According to the TaskQueue post below, what does the blocking join() method of the proposed Queue subclass wait for?

**GIVEN TEXT**
*****
TaskQueue

R

Raymond Hettinger

I would like to get feedback on an idea I had for simplifying the use
of queues with daemon consumer threads

Sometimes, I launch one or more consumer threads that wait for a task
to enter a queue and then work on the task. A recurring problem is that
I sometimes need to know if all of the tasks have been completed so I
can exit or do something with the result.

If each thread only does a single task, I can use t.join() to wait
until the task is done. However, if the thread stays alive and waits
for more Queue entries, then there doesn't seem to be a good way to
tell when all the processing is done.

So, the idea is to create a subclass of Queue that increments a counter
when objects are enqueued, that provides a method for worker threads to
decrement the counter when the work is done, and that offers a blocking
join() method that waits until the counter is zero.

There's are working implementation at:

http://aspn.activestate.com/ASPN/Cookbook/Python/Recipe/475160

Here is an example:

def worker():
while 1:
task = q.get()
do_work(task)
q.task_done()

# setup queue and launch worker threads
q = Queue()
for i in range(num_worker_threads):
Thread(target=worker).start()

# load the tasks
for elem in tasklist:
q.put(elem)

# block until they are done
q.join()

# process with other stuff
. . .


There are some competing approaches. One is to attach sentinel objects
to the end of the line as a way for consumer threads to know that they
should shut down. Then a regular t.join() can be used to block until
the consumers threads have shut-down. This approach is
straight-forward, but it depends on 1) complicating the consumer logic
to include sentinel detection and thread shut-down, 2) complicating the
producer logic to append one sentinel for each consumer when the data
stream is done, 3) actually knowing when the data stream is done. The
latter is a problem in one of my programs because the consumer
sometimes uses a divide-and-conquer approach, resulting in two new
subtasks being loaded to the queue. IOW, the only way to know when all
the inputs have been handled is to have the queue empty and all
consumers inactive (i.e. processing complete).

def worker():
while 1:
task = q.get()
if task is None: # check for sentinel
return
do_work(task)
*****
**COLLECTED DATA**
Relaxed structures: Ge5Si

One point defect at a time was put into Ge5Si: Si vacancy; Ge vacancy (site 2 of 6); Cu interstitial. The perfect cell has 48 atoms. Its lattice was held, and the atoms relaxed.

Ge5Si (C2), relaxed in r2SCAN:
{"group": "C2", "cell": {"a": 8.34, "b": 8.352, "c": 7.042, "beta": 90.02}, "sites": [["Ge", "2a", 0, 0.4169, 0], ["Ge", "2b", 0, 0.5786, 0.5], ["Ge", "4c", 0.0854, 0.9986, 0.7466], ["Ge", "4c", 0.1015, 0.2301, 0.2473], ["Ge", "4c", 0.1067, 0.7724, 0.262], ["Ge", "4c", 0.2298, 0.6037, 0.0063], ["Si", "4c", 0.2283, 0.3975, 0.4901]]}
*****
**RESPONSE TO THE TASK**
It waits until the counter is zero.